Project-URL: Homepage, https://github.com/kmatzen/s3lfs
Project-URL: Repository, https://github.com/kmatzen/s3lfs
Project-URL: Documentation, https://github.com/kmatzen/s3lfs#readme
Project-URL: Bug Tracker, https://github.com/kmatzen/s3lfs/issues
Project-URL: Changelog, https://github.com/kmatzen/s3lfs/blob/main/CHANGELOG.md
Author-email: Kevin Blackburn-Matzen <kmatzen@gmail.com>
License: MIT
License-File: LICENSE
Keywords: aws,git,large-files,lfs,s3,storage,version-control
Classifier: Development Status :: 4 - Beta
Classifier: Environment :: Console
Classifier: Intended Audience :: Developers
Classifier: License :: OSI Approved :: MIT License
Classifier: Operating System :: OS Independent
Classifier: Programming Language :: Python :: 3
Classifier: Programming Language :: Python :: 3.9
Classifier: Programming Language :: Python :: 3.10
Classifier: Programming Language :: Python :: 3.11
Classifier: Programming Language :: Python :: 3.12
Classifier: Topic :: Software Development :: Version Control
Classifier: Topic :: System :: Archiving
Classifier: Typing :: Typed
Requires-Python: >=3.9
Requires-Dist: boto3>=1.28.0
Requires-Dist: click>=8.1.8
Requires-Dist: portalocker>=3.1.1
Requires-Dist: pyyaml>=6.0
Requires-Dist: tqdm>=4.64.0
Description-Content-Type: text/markdown

# s3lfs

A Python-based version control system for large assets using Amazon S3. This system is designed to work like Git LFS but utilizes S3 for better bandwidth and scalability.
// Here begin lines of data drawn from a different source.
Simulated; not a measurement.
{"material": "FeB₄ on 3C-SiC(110)", "family": "contacts to silicon carbide", "design": {"semiconductor": "3C-SiC", "face": "(110)", "contact": "FeB4"}, "name": "FeB₄ on 3C-SiC(110)", "semiconductor": "3C-SiC", "semiconductor_face": "(110)", "contact": "FeB4", "contact_structure": "relaxed from COD 1512396", "contact_space_group": "Pnnm", "spin": "none, so any magnetic order is left out", "terminating_element": null, "segregated_element": null, "method": "Periodic cells of alternating semiconductor and contact, each with two interfaces and its own orientation of the contact, which takes the strain. The learned potential PET-MAD chose each cell's endings and arrangement. Our DFT code then relaxed all but the semiconductor's middle in r²SCAN (PAW, 480 eV). A barrier joins r²SCAN's Fermi level to the bulk's HSE06 band edges through the electrostatic potential in that middle, with spin–orbit coupling in the valence edge. It and the interface energy are means of the cell's two interfaces. The interface energy is against the bulk semiconductor and the strained contact, whose strain energy is the learned potential's, at the chemical potentials given, which are in the middle of any range that is left free, and against the pure element for any added atoms. That with no reservoir has each cell at the potentials that favour it least, of those that the two crystals allow. A relaxation has settled once its forces are under 0.12 eV/Å and the next step promises under 0.03 eV, or once they are under 0.35 eV/Å and two steps have gained under 0.03 eV.", "check_against_measurements": {"summary": "This method failed its comparison 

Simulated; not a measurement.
{"formula": "Ca6MnO8", "space_group": "Fm-3m", "property": "phonon spectrum", "method": {"name": "harmonic phonons by finite displacements in r²SCAN+U", "program": "The DFT code for the forces and phonopy 4.13 for the interpolation, with our own scripts for the force constants and sums", "known_error": "In our tests of r²SCAN on magnetic insulators, mostly with a U, the highest optical frequency at Γ, without any longitudinal shift, was typically 1% from the measured one and at worst 35% (17 crystals), and the entropy, which lacks the spins' part, up to 22% too low (4)."}, "notes": ["The force constants are from frozen waves at 4 distinct wavevectors, on a superlattice that is at least 13 Å across.", "Its magnetic state has less symmetry than its space group, as has any distortion that comes with it, which can split modes, and where it makes two kinds of one named point, the softer is listed.", "The LO–TO splitting is from Born charges and ε∞ found by perturbation theory with PBEsol+U, on the crystal as relaxed in PBEsol+U, with a U of 3.9 eV on Mn, so the longitudinal modes and the highest frequency are less sure than the rest.", "The optical frequencies at Γ are without the shift of the longitudinal modes.", "The sums over the modes are given whether or not the crystal survives to each temperature, and leave out anharmonicity, thermal expansion and the spins' part.", "An instability between the calculated wavevectors could be missed, as could a weak one to a uniform strain.", "The Debye temperature is that of a Debye spectrum with the same mean frequency, and can lie far from the usual one, which rests on the sound waves.", "The dispersion's lines are in the reciprocal axes of the conventional cell, and run from Γ up to the wave that doubles the primitive cell. A point with * is interpolated, which is least sure for the lowest branches, and can make a real mode imaginary. At ζ = 0 the longitudinal modes have their shift for that direction. The moments make some equivalent directions unlike. Each line is only one of those, and its indices don't say which.", "The remaining notes are on the crystal's structure and ground state.", "In our tests on oxides, the gap in r²SCAN with a U missed measured ones by 0.5 eV on average, and was about as often too wide as too narrow.", "r²SCAN+U can choose the wrong magnetic order, or give one to a crystal that really has none."], "structure": {"cell": {"a": 9.379}, "sites": [["Ca", "24d", 0, 0.25, 0.25], ["Mn", "4a", 0, 0, 0], ["O", "8c", 0.25, 0.25, 0.25], ["O", "24e", 0.2106, 0, 0]], "relaxed_in": "r²SCAN+U (U = 1.7 eV on Mn)", "starting_structure": "a calculated one, made by putting other elements into a structure from the Materials Project or the Crystallography Open Database and relaxing it with the learned potential PET-OMat"}, "values": {"has_imaginary_modes": false, "highest_frequency_cm-1": 580, "optical_frequencies_at_gamma_cm-1": [139, 139, 139, 193, 193, 193, 213, 213, 213, 218, 218, 264, 264, 264, 313, 313, 313, 335, 335, 335, 361, 361, 361, 371, 371, 371, 372, 372, 375, 375, 375, 409, 416, 416, 416, 455, 455, 455, 517, 517, 517, 525], "highest_longitudinal_frequency_at_gamma_cm-1": 579, "frequencies_at_zone_boundary_cm-1": {"L": [114, 114, 138, 153, 153, 187, 187, 191, 196, 239, 239, 241, 241, 244, 261, 261, 263, 283, 283, 326, 328, 331, 331, 344, 363, 363, 368, 368, 377, 377, 378, 387, 387, 389, 402, 413, 413, 441, 478, 478, 480, 481, 515, 561, 579], "X": [120, 120, 146, 150, 150, 203, 203, 206, 206, 216, 226, 231, 239, 247, 270, 270, 279, 279, 298, 312, 324, 324, 334, 345, 366, 366, 366, 370, 370, 374, 384, 384, 394, 398, 410, 419, 419, 427, 427, 490, 507, 515, 515, 535, 540]}, "dispersion_cm-1": {"(ζ, 0, 0)": {"ζ = 0": [0, 0, 0, 139, 139, 139, 193, 193, 193, 213, 213, 218, 218, 218, 264, 264, 278, 313, 313, 335, 335, 335, 337, 361, 361, 371, 371, 371, 372, 372, 375, 375, 375, 402, 409, 416, 416, 440, 455, 455, 517, 517, 517, 525, 579], "ζ = 1/2*": [79, 79, 136, 144, 150, 150, 192, 192, 211, 217, 220, 220, 229, 239, 255, 255, 298, 303, 303, 329, 329, 330, 335, 365, 365, 365, 366, 370, 370, 379, 382, 386, 386, 395, 396, 406, 406, 445, 445, 457, 516, 519, 519, 532, 567], "ζ = 1": [120, 120, 146, 150, 150, 203, 203, 206, 206, 216, 226, 231, 239, 247, 270, 270, 279, 279, 298, 312, 324, 324, 334, 345, 366, 366, 366, 370, 370, 374, 384, 384, 394, 398, 410, 419, 419, 427, 427, 490, 507, 515, 515, 535, 540]}, "(ζ, ζ, 0)": {"ζ = 0": [0, 0, 0, 139, 139, 139, 193, 193, 193, 213, 213, 218, 218, 218, 264, 264, 278, 313, 313, 335, 335, 335, 337, 361, 361, 371, 371, 371, 372, 372, 375, 375, 375, 402, 409, 416, 416, 440, 455, 455, 517, 517, 517, 525, 579], "ζ = 1/2*": [112, 116, 142, 146, 157, 189, 191, 193, 202, 208, 215, 234, 246, 247, 261, 266, 284, 291, 292, 324, 329, 329, 330, 343, 365, 367, 367, 370, 373, 377, 383, 386, 387, 387, 403, 403, 427, 440, 447, 478, 481, 502, 538, 539, 569], "ζ = 1": [120, 120, 146, 150, 150, 203, 203, 206, 206, 216, 226, 231, 239, 247, 270, 270, 279, 279, 298, 312, 324, 324, 334, 345, 366, 366, 366, 370, 370, 374, 384, 384, 394, 398, 410, 419, 419, 427, 427, 490, 507, 515, 515, 535, 540]}, "(ζ, ζ, ζ)": {"ζ = 0": [0, 0, 0, 139, 139, 139, 193, 193, 193, 213, 213, 218, 218, 218, 264, 264, 278, 313, 313, 335, 335, 335, 337, 361, 361, 371, 371, 371, 372, 372, 375, 375, 375, 402, 409, 416, 416, 440, 455, 455, 517, 517, 517, 525, 579], "ζ = 1/4*": [72, 72, 119, 138, 149, 149, 192, 197, 197, 219, 219, 225, 225, 230, 264, 264, 282, 302, 302, 331, 331, 332, 332, 364, 364, 366, 366, 367, 374, 374, 375, 391, 393, 393, 401, 404, 404, 436, 458, 458, 508, 508, 520, 543, 580], "ζ = 1/2": [114, 114, 138, 153, 153, 187, 187, 191, 196, 239, 239, 241, 241, 244, 261, 261, 263, 283, 283, 326, 328, 331, 331, 344, 363, 363, 368, 368, 377, 377, 378, 387, 387, 389, 402, 413, 413, 441, 478, 478, 480, 481, 515, 561, 579]}}, "density_of_states": {"bin_width_cm-1": 40, "percent_of_modes": [0, 1, 2, 8, 8, 9, 9, 6, 10, 24, 8, 5, 5, 5, 1]}, "mean_frequency_cm-1": 325, "mean_frequency_by_element_cm-1": {"Ca": 242, "Mn": 310, "O": 389}, "debye_temperature_of_the_mean_frequency_K": 623, "widest_gap_cm-1": 0, "zero_point_energy_meV_per_atom": 60.4, "vibrational_free_energy_meV_per_atom": {"50 K": 60, "100 K": 60, "200 K": 52, "298 K": 37, "600 K": -47, "1000 K": -214}, "vibrational_entropy_J_per_K_mol_atoms": {"50 K": 0.5, "100 K": 3.1, "200 K": 11.0, "298 K": 18.3, "600 K": 33.8, "1000 K": 46.1}, "isochoric_heat_capacity_J_per_K_mol_atoms": {"50 K": 1.5, "100 K": 6.9, "200 K": 16.1, "298 K": 20.1, "600 K": 23.6, "1000 K": 24.4}, "isochoric_specific_heat_at_298_K_J_per_g_K": 0.713, "mean_on_site_force_constant_N_per_m": {"Ca": 156, "Mn": 368, "O": 151}, "rms_displacement_along_one_axis_at_298_K_Å": {"Ca": 0.072, "Mn": 0.056, "O": 0.073}, "rms_displacement_along_one_axis_at_0_K_Å": {"Ca": 0.045, "Mn": 0.035, "O": 0.055}}, "ground_state": {"method": "r²SCAN+U", "program": "dft", "energy_above_hull_meV_per_atom": 19, "magnetic_order": "antiferromagnetic"}, "notes_on_the_results": {"notes": ["The zone's boundary is listed only where a wave doubles the cell. The softest mode there has 64% of its kinetic energy on Ca, 22% on O and 15% on Mn, and moves the atoms mostly across the wavevector. Ca moves furthest.", "The spectrum has no gap wider than 6 cm⁻¹.", "The forces are those of its calculated antiferromagnetic order at 0 K."]}, "run_times": {"this_property": ["r²SCAN+U single point (30 atoms, 32 k-points, spin-polarised): 36 s on 4 vCPUs (AMD EPYC).", "r²SCAN+U single point, 41 runs (spin-polarised): from 13 s (30 atoms, 32 k-points) to 35 s (60 atoms, 16 k-points) on 16 vCPUs, summing to 16 min.", "PBEsol+U single point, 2 runs (30 atoms, spin-polarised): 18 s (36 k-points) and 25 s (96 k-points) on 4 vCPUs (AMD EPYC).", "PBEsol+U relaxation (30 atoms, 36 k-points, spin-polarised, 5 steps): 14 s on 16 vCPUs (AMD EPYC).", "PBEsol+U single point with band energies, 2 runs (30 atoms, 96 k-points, spin-polarised): 21 s (bands at 11 k-points) and 32 s (bands at 42 k-points) on 16 vCPUs (AMD EPYC).", "PBEsol+U DFPT permittivity and Born charges with their ground state (30 atoms, 36 k-points, further k-points of its own for the field's response, spin-polarised): 47 s on 16 vCPUs (AMD EPYC).", "phonopy, phonon spectrum and thermal properties from given force constants (15 atoms): 5 s on 4 vCPUs (AMD EPYC).", "phonopy, phonon density of states from given force constants (15 atoms): 3 s on 4 vCPUs (AMD EPYC).", "phonopy, phonon dispersion from given force constants (15 atoms): 2 s on 4 vCPUs (AMD EPYC).", "Together these used 4.9 vCPU-hours."]}}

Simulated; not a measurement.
{"formula": "Y3AgGa", "space_group": "Cmcm", "property": "magnetic ground state among collinear orders", "method": {"name": "r²SCAN", "program": "dft", "known_error": "On metals with no moment on V to Ni or in an f shell in our tests, it told rightly whether a magnet has a net moment or is an antiferromagnet in 4 of 7, gave moments to 7 of 18 that have no magnetic order, and made weak magnets' moments several times too large. Its competing phases and elements may have used any of our builds. Put on one zero, their energies agreed within 0.13 meV per atom in nine of ten, but about one magnetic run in fifty ended in another state."}, "notes": ["The moments are spins alone, and a site's is that within a sphere whose radius is about 0.4 of its atom's shortest bond.", "A label such as Y3 counts that element's sites, in the structure's order.", "r²SCAN can give a metal moments that are too large, or that the real one lacks, and can choose the wrong order."], "caution": "Some of these results are doubtful; see the notes after them.", "values": {"magnetic_order": "antiferromagnetic", "kind_of_order_is_decided_in_this_method": true, "net_moment_μB_per_formula_unit": 0.0, "site_moments_μB": {"Y3": [0.27, -0.27]}, "list_of_orders": [{"order": "the ground state's order (spins opposed in half of the Y3–Y3 pairs at 5.15 Å)", "energy_meV_per_magnetic_atom": -5.3}, {"order": "parallel spins (0.3 μB on Y)", "energy_meV_per_magnetic_atom": 0}, {"order": "spins opposed in half of the Y1–Y1 pairs at 3.57 Å, all at 5.15 Å, all of the Y3–Y3 pairs at 5.15 Å and all of the Y1–Y3 pairs at 7.13 Å", "energy_meV_per_magnetic_atom": 7.3}]}, "structure": {"cell": {"a": 5.107, "b": 19.468, "c": 5.146}, "sites": [["Y", "4c", 0, 0.066, 0.25], ["Y", "4c", 0, 0.2496, 0.25], ["Y", "4c", 0, 0.4332, 0.25], ["Ag", "4c", 0, 0.6563, 0.25], ["Ga", "4c", 0, 0.8424, 0.25]], "relaxed_in": "r²SCAN", "starting_structure": "a calculated one from the Alexandria database"}, "ground_state": {"method": "r²SCAN", "program": "dft", "energy_above_hull_meV_per_atom": 56}, "notes_on_the_results": {"notes": ["By their coarse meshes of k-points, the list's energies can be several meV off.", "Spins are parallel out to 3.66 Å, and opposed in all of the Y3–Y3 pairs at 5.11 Å and in none at 5.15 Å.", "This is the lowest state found from 22 collinear starts. The list's distances and energies, per magnetic atom, are from rougher runs with fewer k-points, on the structure relaxed from parallel spins. With the two compared states relaxed and with the full k-points, this state lies 8.9 meV per magnetic atom below parallel spins. The list leaves out further states, from +7.4 up. The atoms that count as magnetic here are 1/3 of the Y."]}}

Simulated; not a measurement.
{"series": "Ions by the loss of Me-amd from M(Me-amd)2, in the gas", "what_changes": "the central atom, M", "about": "These values are gathered from the members' own records, and the series may have further members that aren't given here. A pair of members is compared in the methods that have both. The methods disagree on it if two put it in opposite orders, each by more than any stated margin, and it's otherwise too close to tell if one is within that margin. Signs are counted likewise. A percentage is null where the mean size is within the margin. Agreement between methods doesn't show that they're right.", "quantities": [{"quantity": "the threshold at 0 K of dissociative attachment, with the electron on what is lost, in eV", "methods_and_checks": ["A threshold is the least energy that an electron has to bring for the parts at rest, with no barrier or resonance calculated, and a negative one means that the step gives out energy. Single points in PySCF, in a triple-zeta basis with diffuse functions (quadruple zeta for CCSD(T)), on ωB97X-D3(BJ) structures, with a shared spin–orbit shift and, unless the value is vertical, zero-point energy. A member may never have been made. Thresholds of attachment aren't checked against measurements."], "members": [{"member": "e⁻ + Mo(Me-amd)2 → Mo(Me-amd) + Me-amd⁻", "ωB97M-V": 3.13, "PBE0-D3(BJ)": 3.16, "r²SCAN-D4": 2.96, "B2GP-PLYP-D3(BJ)": 3.3}, {"member": "e⁻ + Ru(Me-amd)2 → Ru(Me-amd) + Me-amd⁻", "note": "The doublet of Ru(Me-amd) lies too close to its quartet to be sure of its spin.", "ωB97M-V": 2.74, "PBE0-D3(BJ)": 2.87, "r²SCAN-D4": 2.93, "B2GP-PLYP-D3(BJ)": 2.93}, {"member": "e⁻ + Rh(Me-amd)2 → Rh(Me-amd) + Me-amd⁻", "note": "The triplet of Rh(Me-amd) lies too close to its singlet to be sure of its spin. In the reference determinant of B2GP-PLYP-D3(BJ), Rh(Me-amd) is a mixture of spins (⟨S²⟩ is 0.60, against 0.00 for a pure singlet), which makes B2GP-PLYP-D3(BJ) less sure.", "ωB97M-V": 2.18, "PBE0-D3(BJ)": 2.41, "r²SCAN-D4": 2.55, "B2GP-PLYP-D3(BJ)": 2.44}, {"member": "e⁻ + Ir(Me-amd)2 → Ir(Me-amd) + Me-amd⁻", "ωB97M-V": 3.32, "PBE0-D3(BJ)": 3.46, "r²SCAN-D4": 3.46, "B2GP-PLYP-D3(BJ)": 3.37}, {"member": "e⁻ + Zn(Me-amd)2 → Zn(Me-amd) + Me-amd⁻", "ωB97M-V": 2.02, "PBE0-D3(BJ)": 2.0, "r²SCAN-D4": 1.92, "B2GP-PLYP-D3(BJ)": 2.05}], "agreement": {"margin": 0.05, "all methods": {"on_each_member's_sign": {"agree": 5, "disagree": 0}, "on_each_pair's_order": {"agree": 9, "disagree": 0, "too_close_to_tell": 1}}, "PBE0-D3(BJ) against ωB97M-V": {"on_each_member's_sign": {"agree": 5, "disagree": 0}, "on_each_pair's_order": {"agree": 10, "disagree": 0}, "mean_difference": 0.102, "mean_absolute_difference_as_percent_of_the_mean_size": 4.1, "mean_absolute_difference_in_changes_between_members_as_percent_of_their_mean_size": 17.2}, "r²SCAN-D4 against ωB97M-V": {"on_each_member's_sign": {"agree": 5, "disagree": 0}, "on_each_pair's_order": {"agree": 9, "disagree": 0, "too_close_to_tell": 1}, "mean_difference": 0.086, "mean_absolute_difference_as_percent_of_the_mean_size": 7.2, "mean_absolute_difference_in_changes_between_members_as_percent_of_their_mean_size": 38.6}, "B2GP-PLYP-D3(BJ) against ωB97M-V": {"on_each_member's_sign": {"agree": 5, "disagree": 0}, "on_each_pair's_order": {"agree": 10, "disagree": 0}, "mean_difference": 0.14, "mean_absolute_difference_as_percent_of_the_mean_size": 5.2, "mean_absolute_difference_in_changes_between_members_as_percent_of_their_mean_size": 16.9}}}, {"quantity": "the threshold at 0 K of dissociative ionisation, in eV", "methods_and_checks": ["A threshold is the least energy that an electron has to bring for the parts at rest, with no barrier or resonance calculated, and a negative one means that the step gives out energy. Single points in PySCF, in a triple-zeta basis with diffuse functions (quadruple zeta for CCSD(T)), on ωB97X-D3(BJ) structures, with a shared spin–orbit shift and, unless the value is vertical, zero-point energy. A member may never have been made. The check that follows covers only the members that are marked as within it. On 16 measured thresholds of dissociative ionisation (of halomethanes, three hydrides and three carbonyls), ωB97M-V is off by a mean of 0.25 eV (2.1%), which passes the limit of 3% that was set beforehand, as do its trends."], "members": [{"member": "e⁻ + Mo(Me-amd)2 → Mo(Me-amd)⁺ + Me-amd + 2 e⁻", "ωB97M-V": 10.01, "PBE0-D3(BJ)": 9.9, "r²SCAN-D4": 9.8, "B2GP-PLYP-D3(BJ)": 10.18}, {"member": "e⁻ + Ru(Me-amd)2 → Ru(Me-amd)⁺ + Me-amd + 2 e⁻", "ωB97M-V": 10.17, "PBE0-D3(BJ)": 10.04, "r²SCAN-D4": 10.07, "B2GP-PLYP-D3(BJ)": 10.41}, {"member": "e⁻ + Rh(Me-amd)2 → Rh(Me-amd)⁺ + Me-amd + 2 e⁻", "ωB97M-V": 10.15, "PBE0-D3(BJ)": 10.12, "r²SCAN-D4": 10.16, "B2GP-PLYP-D3(BJ)": 10.44}, {"member": "e⁻ + Ir(Me-amd)2 → Ir(Me-amd)⁺ + Me-amd + 2 e⁻", "ωB97M-V": 11.01, "PBE0-D3(BJ)": 10.97, "r²SCAN-D4": 10.92, "B2GP-PLYP-D3(BJ)": 11.21}, {"member": "e⁻ + Zn(Me-amd)2 → Zn(Me-amd)⁺ + Me-amd + 2 e⁻", "ωB97M-V": 10.24, "PBE0-D3(BJ)": 10.12, "r²SCAN-D4": 10.15, "B2GP-PLYP-D3(BJ)": 10.33}], "agreement": {"margin": 0.05, "all methods": {"on_each_member's_sign": {"agree": 5, "disagree": 0}, "on_each_pair's_order": {"agree": 7, "disagree": 2, "too_close_to_tell": 1}}, "PBE0-D3(BJ) against ωB97M-V": {"on_each_member's_sign": {"agree": 5, "disagree": 0}, "on_each_pair's_order": {"agree": 8, "disagree": 0, "too_close_to_tell": 2}, "mean_difference": -0.086, "mean_absolute_difference_as_percent_of_the_mean_size": 0.8, "mean_absolute_difference_in_changes_between_members_as_percent_of_their_mean_size": 13.4}, "r²SCAN-D4 against ωB97M-V": {"on_each_member's_sign": {"agree": 5, "disagree": 0}, "on_each_pair's_order": {"agree": 8, "disagree": 0, "too_close_to_tell": 2}, "mean_difference": -0.096, "mean_absolute_difference_as_percent_of_the_mean_size": 1.0, "mean_absolute_difference_in_changes_between_members_as_percent_of_their_mean_size": 21.5}, "B2GP-PLYP-D3(BJ) against ωB97M-V": {"on_each_member's_sign": {"agree": 5, "disagree": 0}, "on_each_pair's_order": {"agree": 7, "disagree": 2, "too_close_to_tell": 1}, "mean_difference": 0.198, "mean_absolute_difference_as_percent_of_the_mean_size": 1.9, "mean_absolute_difference_in_changes_between_members_as_percent_of_their_mean_size": 22.5}}}, {"quantity": "the threshold at 0 K of dissociative attachment, with the electron on what remains, in eV", "methods_and_checks": ["A threshold is the least energy that an electron has to bring for the parts at rest, with no barrier or resonance calculated, and a negative one means that the step gives out energy. Single points in PySCF, in a triple-zeta basis with diffuse functions (quadruple zeta for CCSD(T)), on ωB97X-D3(BJ) structures, with a shared spin–orbit shift and, unless the value is vertical, zero-point energy. A member may never have been made. Thresholds of attachment aren't checked against measurements."], "members": [{"member": "e⁻ + Mo(Me-amd)2 → Mo(Me-amd)⁻ + Me-amd", "note": "The quintet of Mo(Me-amd)⁻ lies too close to its septet to be sure of its spin.", "ωB97M-V": 4.38, "PBE0-D3(BJ)": 4.27, "r²SCAN-D4": 4.0, "B2GP-PLYP-D3(BJ)": 4.68}, {"member": "e⁻ + Ru(Me-amd)2 → Ru(Me-amd)⁻ + Me-amd", "ωB97M-V": 3.97, "PBE0-D3(BJ)": 3.87, "r²SCAN-D4": 3.78, "B2GP-PLYP-D3(BJ)": 4.16}, {"member": "e⁻ + Rh(Me-amd)2 → Rh(Me-amd)⁻ + Me-amd", "note": "The methods disagree on the spin of Rh(Me-amd)⁻: the doublet is lower in ωB97M-V, by up to 0.03 eV. The relaxed Rh(Me-amd)⁻ is taken as the quartet in every method.", "ωB97M-V": 3.6, "PBE0-D3(BJ)": 3.55, "r²SCAN-D4": 3.61, "B2GP-PLYP-D3(BJ)": 3.84}, {"member": "e⁻ + Ir(Me-amd)2 → Ir(Me-amd)⁻ (rearranged) + Me-amd", "note": "Ir(Me-amd)⁻ has 1 stretched or broken Ir–N bond (3.11 Å). So this value isn't comparable with an intact ion's. The spin–orbit shift, which is only rough for a transition metal's ions, is 0.30 eV for this value. In the reference determinant of B2GP-PLYP-D3(BJ), Ir(Me-amd)⁻ is a mixture of spins (⟨S²⟩ is 1.14, against 0.75 for a pure doublet), which makes B2GP-PLYP-D3(BJ) less sure.", "ωB97M-V": 4.17, "PBE0-D3(BJ)": 4.25, "r²SCAN-D4": 4.12, "B2GP-PLYP-D3(BJ)": 4.51}, {"member": "e⁻ + Zn(Me-amd)2 → Zn(Me-amd)⁻ (rearranged) + Me-amd", "note": "Zn(Me-amd)⁻ has 1 stretched or broken Zn–N bond (4.43 Å). So this value isn't comparable with an intact ion's.", "ωB97M-V": 2.34, "PBE0-D3(BJ)": 2.29, "r²SCAN-D4": 2.21, "B2GP-PLYP-D3(BJ)": 2.49}], "agreement": {"margin": 0.05, "all methods": {"on_each_member's_sign": {"agree": 5, "disagree": 0}, "on_each_pair's_order": {"agree": 9, "disagree": 1}}, "PBE0-D3(BJ) against ωB97M-V": {"on_each_member's_sign": {"agree": 5, "disagree": 0}, "on_each_pair's_order": {"agree": 9, "disagree": 0, "too_close_to_tell": 1}, "mean_difference": -0.046, "mean_absolute_difference_as_percent_of_the_mean_size": 2.1, "mean_absolute_difference_in_changes_between_members_as_percent_of_their_mean_size": 9.2}, "r²SCAN-D4 against ωB97M-V": {"on_each_member's_sign": {"agree": 5, "disagree": 0}, "on_each_pair's_order": {"agree": 9, "disagree": 1}, "mean_difference": -0.148, "mean_absolute_difference_as_percent_of_the_mean_size": 4.1, "mean_absolute_difference_in_changes_between_members_as_percent_of_their_mean_size": 19.8}, "B2GP-PLYP-D3(BJ) against ωB97M-V": {"on_each_member's_sign": {"agree": 5, "disagree": 0}, "on_each_pair's_order": {"agree": 10, "disagree": 0}, "mean_difference": 0.244, "mean_absolute_difference_as_percent_of_the_mean_size": 6.6, "mean_absolute_difference_in_changes_between_members_as_percent_of_their_mean_size": 10.5}}}]}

It supports file tracking, parallel operations, and encryption.

## Features

- Upload and track large files in S3 instead of Git
- Stores asset versions using SHA-256 hashes
- Encrypts stored assets with AES256 server-side encryption
- Cleanup of unreferenced files in S3 (experimental)
- **Parallel uploads/downloads**: Improves speed using multi-threading
- **Compression before upload**: Uses gzip to reduce storage and bandwidth usage
- **File deduplication**: Prevents redundant uploads using content hashing
- **Flexible path resolution**: Supports files, directories, and glob patterns
- **Multiple hashing algorithms**: SHA-256 (default) and MD5 support

## Installation

### From PyPI (Recommended)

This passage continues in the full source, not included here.